Lausanne World Pulse – Themed Articles – Reducing Poverty, Not the Poor: Reclaiming Community with the Victims of Oppression
By Christopher L. Heuertz
September 2007
When we allow scripture and Christ’s example to penetrate our hearts and minds, we can do no less than commit to relationships. We realize that people rather than programs must be central to all that we do, and the poor are human persons like ourselves, with names, stories to tell and lives to share.
A Call to Submission: Following Our Friends to God’s Heart
We have a friend named Tuna. He sleeps on the street outside the Government Art College in Kolkata, India. With his blanket, change of clothes and other personal belongings, he weighs ninety-six pounds. Tuna looks like he could be forty-five years old, but in fact he is only twenty-six. His clothes are dirty, his hair is full of lice and his belly is full of worms. Tuna has tuberculosis. If you saw him on the street, you might give him some change, but most of us wouldn’t give him the time of day.
Our community first met Tuna in 1995, but it was not until a few years later that we really started to get to know him. People who live and work in the area where Tuna spends his time have filled in some of the mysterious gaps about Tuna’s past. They say that Tuna was a very talented and successful art student until something terrible happened to his brother. Whatever that crisis was, it was so traumatic that Tuna broke under the burden of it and went to the streets. He has never been the same, and it seems very unlikely that he will ever be the same again. His life is all but destroyed.
Over many meals, we have sat with Tuna and tried to get him to talk about himself. After several years, it seemed he began to recall things from his “old life.” He said that he had three brothers and sisters. His last name was Pal (a typical Bengali name). He seemed to want to remember more, but there was something that wouldn’t let him.
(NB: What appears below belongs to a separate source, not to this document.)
{"compound": "V2SiTe4", "space_group": "P-1", "method": "ML-r2SCAN+rVV10", "minimum lattice thermal conductivity κ_min [W/(m·K)]": 0.473}
{"compound": "CrAu6In", "space_group": "P4/mmm", "method": "ML-r2SCAN", "remark": "probably metallic, and in good metals electrons carry most of the heat", "minimum lattice thermal conductivity κ_min [W/(m·K)]": 0.449}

Tuna was a Shiva-devotee (in Hinduism, Shiva is referred to as “the Destroyer”). Every time we sat down to eat, he would say his prayers to Shiva and make a small offering to the god by setting part of his meal aside as his gift. It was sadly ironic to see this man whose life is destroyed worshipping “the Destroyer.”
In our efforts and prayers to help liberate Tuna from his physical, emotional and spiritual poverty, we have found ourselves being liberated by his presence in our lives.
On one occasion, we were sharing lunch together when he began to go through his ritual offering to Shiva. One of our community members suggested, “Pray to Jesus, Tuna.” He replied, “I only pray to Jesus now.”
As Tuna continues to learn how to pray to Jesus, he also teaches us how to learn. Being friends with him has allowed us to move from a mentality of programmed ministry to one of relationship. For so long, our mentality has been one of ministering to the poor as objects and recipients of compassion and charity. But Tuna has reminded us of our need to include the poor in life through intimate relationships—to see the poor not as those we “minister to,” but as those whom we identify ourselves with. He reminded us to open ourselves up to be ministered to by the poor.
Being in relationship with Tuna has allowed us to move from donor to receptor. When we view him as a person with intrinsic dignity that points to his proper identity, we can receive so much from him. In our efforts and prayers to help liberate Tuna from his physical, emotional and spiritual poverty, we have found ourselves being liberated by his presence in our lives. Although we may have hoped to give to Tuna, he always seemed to give more.
We must remember to be intentional and focused on authentic relationships based on love for our suffering friends as Jesus is for us. When our acts of generosity and kindness first spring out of a desire to love humbly, sincerely and courageously, a new and intimate relationship is able to be found that births hope and transformation for the greater good of all humanity.